With my local movie theater charging $12.50 per ticket, and with all of the expenses that come with planning my upcoming nuptials (as I commented below on C.J.’s post, I wish we had opted to elope), I’m determined to avoid the cinema this summer. Instead, I’m raiding the public library for every 1940s and 50s film I can get my hands on and plan to write a series over at Acculturated on the selections I watch. While plenty has changed in the sixty to seventy years since these films were produced, the basic human themes of love, truth, happiness, meaning, forgiveness, and mutual understanding are as relevant now as ever.
My first selection, which I write about here, was the 1947 film Gentleman’s Agreement, directed by Elia Kazan and starring Gregory Peck. It’s a great movie, if at times a bit on the preachy side, that treats the subject of anti-Semitism. Not the blatant, kill-the-Jews strain of anti-Semitism of Hitler’s Germany or Ahmadinejad’s Iran, but rather the passive and incredibly pernicious strain of anti-Semitism prevalent in postwar America.

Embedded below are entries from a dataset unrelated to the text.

* decomposition of SiH₂* into SiH* and H* over the Mo/Si-terminated (110) facet of MoSi₂ in its tetragonal phase: harmonic transition-state theory on optB88-vdW//rev-vdW-DF2 (remark: the same calculation in rev-vdW-DF2 missed its lab check on barriers; only an estimate, as no saddle converged) log10 of the forward rate constant in s⁻¹ (200 °C) 12.2, log10 of the forward rate constant in s⁻¹ (300 °C) 12.3, log10 of the forward rate constant in s⁻¹ (400 °C) 12.5, log10 of the backward rate constant in s⁻¹ (300 °C, per site at unit coverages) 11.9
* wz-GaN:Li,P with 12.5% Li and 12.5% P as percentages of all cation sites, stress-free, one quasi-random Ga36Li6P6N48 cell: r²SCAN+rVV10 effective coordination number of Ga 3.8, mean bond length of Ga 1.930 Å, effective coordination number of P 3.7, mean bond length of P 1.678 Å, effective coordination number of Li 3.6, mean bond length of Li 1.997 Å
* rutile germanium oxide, ruthenium at an interstitial site (Ruᵢ), with the pure elements as reservoirs: rev-vdW-DF2 with HSE06 band edges (remark: a lower state may be missing; not checked against measurements) formation energy with Fermi level in mid gap 4.46 eV, most stable charge with Fermi level in mid gap 2 e
* amorphous SiO₂ with 4.1 OH/nm², reaction Mo(CO)6 → Mo(CO)5* + CO at a full inhibitor layer of butyltrihydroxysilane (bound by Si(nBu)(OH)3 + H* → SiC4H11O2* + H2O; 2.8 per nm²), 1.45 nm² cell, gas at 10 Pa: transition-state theory on ωB97M-V//r²SCAN+rVV10 (remark: not checked against measurements; from a constrained structure, not a true saddle; one patch of a glass that a learned potential made; the slab has a lower form; with estimated vibrations) log10 of the net rate per site in s⁻¹, ignoring competing reactions (150 °C) -13.2, log10 of the net rate per site in s⁻¹, ignoring competing reactions (250 °C) -10.4, log10 of the net rate per site in s⁻¹, ignoring competing reactions (350 °C) -8.6
* wurtzite gallium(III) nitride (P6₃mc, #186), gallium on the nitrogen site (Ga_N), charge -1, spin 1/2, about Cs symmetry: PBEsol on HSE06 geometries net spin on all the Ga atoms 0.64 electrons, net spin on all the N atoms 0.36 electrons
* polar Pca2₁ Hf₀.₅Zr₀.₅O₂ with anion-site N at 3.12% and charge-compensating O vacancies at 1.56% of the O sites, stress-free, one quasi-random Hf16Zr16O61N2 cell: r²SCAN+rVV10 mean Born effective charge of Hf 5.21 e, mean Born effective charge of Zr 5.28 e, mean Born effective charge of O -2.65 e, mean Born effective charge of N -3.11 e
* amorphous InGaZnO_x (In/Ga/Zn molar ratio 10/1/1), In atom (bonded to 5 O; 3.88 Å from the defect) at an O vacancy (charge 0; the missing O was bonded to 3 In; nearest metals In at 1.3 Å, In at 1.9 Å, In at 2.5 Å, In at 3.6 Å and In at 3.6 Å): r²SCAN (remark: such values missed their lab check, which had only other elements; a learned potential made the glass; includes a lasting rearrangement of the glass) quadrupole coupling C_Q of ¹¹⁵In 138 MHz, field-gradient asymmetry η 0.88
* bare Mo(110) surface, reaction MoCp2H2 → MoH(C5H5)2* + H* (MoCp2H2 = bis(cyclopentadienyl)dihydridomolybdenum) at a full inhibitor layer of acetic acid (bound by AcOH → C2H3O* + O* + ½ H2; 3.9 per nm²), less one molecule per cell,, 1.54 nm² cell: r²SCAN+rVV10 (remark: not checked against measurements; a higher saddle may lie on the way; an unconfirmed saddle; the inhibitors move aside, over an unknown barrier) transition-state energy (relative to the separated reactants) -0.55 eV, activation barrier (from the adsorbed state) 0.64 eV, shift of the transition-state energy by the inhibitor (inhibited less uninhibited surface, each at its best site) 2.72 eV
* Ti(NH₂)F₄* → TiF₄* + NH₂* on N/Ti-terminated TiN(100): rev-vdW-DF2 (remark: this method missed its lab check) activation barrier from the adsorbed reactant 1.24 eV
* an isolated pair of neutral Ba and La atoms, lowest electronic state found: scalar-relativistic r²SCAN energy of the next electron configuration found above the lowest (0.35 Å apart) 0.80 eV, energy of the next electron configuration found above the lowest (0.4 Å apart) 0.31 eV, energy of the next electron configuration found above the lowest (0.45 Å apart) 0.98 eV, energy of the next electron configuration found above the lowest (0.7 Å apart) 0.15 eV, energy of the next electron configuration found above the lowest (0.8 Å apart) 0.76 eV, energy of the next electron configuration found above the lowest (1.2 Å apart) 0.57 eV
* diamond (carbon), divacancy (V2) (v_C–v_C), charge +1, spin 1/2, about Cs symmetry, nucleus: C with 3 C at 1.49 to 1.51 Å, with the most spin, mean of 2 alike: HSE (remark: may be spin-contaminated) principal ¹³C hyperfine value (smallest in size) 111 MHz, principal ¹³C hyperfine value (middle in size) 112 MHz, principal ¹³C hyperfine value (largest in size) 246 MHz, core-polarization part of the isotropic ¹³C hyperfine coupling -51.0 MHz
* a-InGaZnO₄ (cooling rate 270 K/ps), In atom (neighbours O at 2.07, 2.07, 2.18, 2.21, 2.43 and 2.43 Å; nearest metal Zn at 2.93 Å; 7.57 Å from the defect) at an O vacancy holding one H (charge 0; as H on metal; the missing O was bonded to 2 In and 2 Zn; nearest metals Zn at 1.7 Å, Zn at 1.7 Å, In at 2.7 Å, Ga at 3.0 Å and In at 3.2 Å): HSE06 on r²SCAN geometries (remark: not checked against measurements; a learned potential made the glass; the structure isn't a minimum in HSE06; it may ionize in a larger cell; this method's Ga and In couplings were 30 to 70% too small in two measured radicals; the isotropic part lacks core polarization; this form is never the stable one in HSE06) isotropic ¹¹⁵In hyperfine coupling 33.1 MHz, principal ¹¹⁵In hyperfine value (smallest in size) 32.5 MHz, principal ¹¹⁵In hyperfine value (middle in size) 32.8 MHz, principal ¹¹⁵In hyperfine value (largest in size) 34.1 MHz
* β-Si3N4 (P63/m), Re on Si's site, net spin 1 μB at charge 0 and 0 μB at charge -1: HISS (remark: such barriers missed their lab check, and real ones can be far lower) classical capture barrier from the configuration-coordinate curves (electron capture at charge 0) 1.38 eV, Marcus capture barrier (electron capture at charge 0) 1.33 eV
* amorphous InGaZnO_x (In/Ga/Zn molar ratio 1/1/2), Zn atom (neighbours O at 1.88, 1.91 and 1.97 Å; nearest metal Ga at 2.88 Å; 2.0 Å from the defect) at an O vacancy (charge +1; the missing O was bonded to 1 Ga and 3 Zn; nearest metals Ga at 1.6 Å, Zn at 2.0 Å, Zn at 2.1 Å, Zn at 2.3 Å and Zn at 3.3 Å): LAK on r²SCAN geometries (remark: a learned potential made the glass; this form is never the stable one in HSE06) net s spin on the atom (in its PAW sphere) 0.003 electrons, net p spin on the atom (in its PAW sphere) 0.017 electrons, net d spin on the atom (in its PAW sphere) 0.019 electrons
* cyclo[CCHCHCHCH] adsorbed on Ni/Si-terminated NiSi(111): rev-vdW-DF2 shortest bond from adsorbate C to surface Si 1.90 Å, shortest bond from adsorbate C to surface Ni 2.16 Å, longest C-C bond length within the adsorbate 1.52 Å, longest C-H bond length within the adsorbate 1.10 Å
* clean Si(100)-p(2×2) with buckled dimers, Cl atom (bonded to Si of the surface) of the adsorbed product of the step SiMe3Cl → SiMe3* + Cl*, coverage 0.85 per nm²: r²SCAN on r²SCAN+rVV10 geometries (remark: the product may have lower forms) Bader charge of Cl (ground state) -0.77 e, Bader charge of Cl (with the core hole, counting its charge) -0.04 e, adsorbate's gain of Bader electrons with the core hole (which overstates the charge transfer) 0.18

My next selection will be on the 1950 film Sunset Boulevard, starring William Holden and Gloria Swanson. Member Adrian has already sold me on Elia Kazan’s On the Waterfront, which I plan on reviewing as part of my series, but I welcome your recommendations for other outstanding films from the 1940s and 50s that stand the test of time and remain relevant for today’s generation.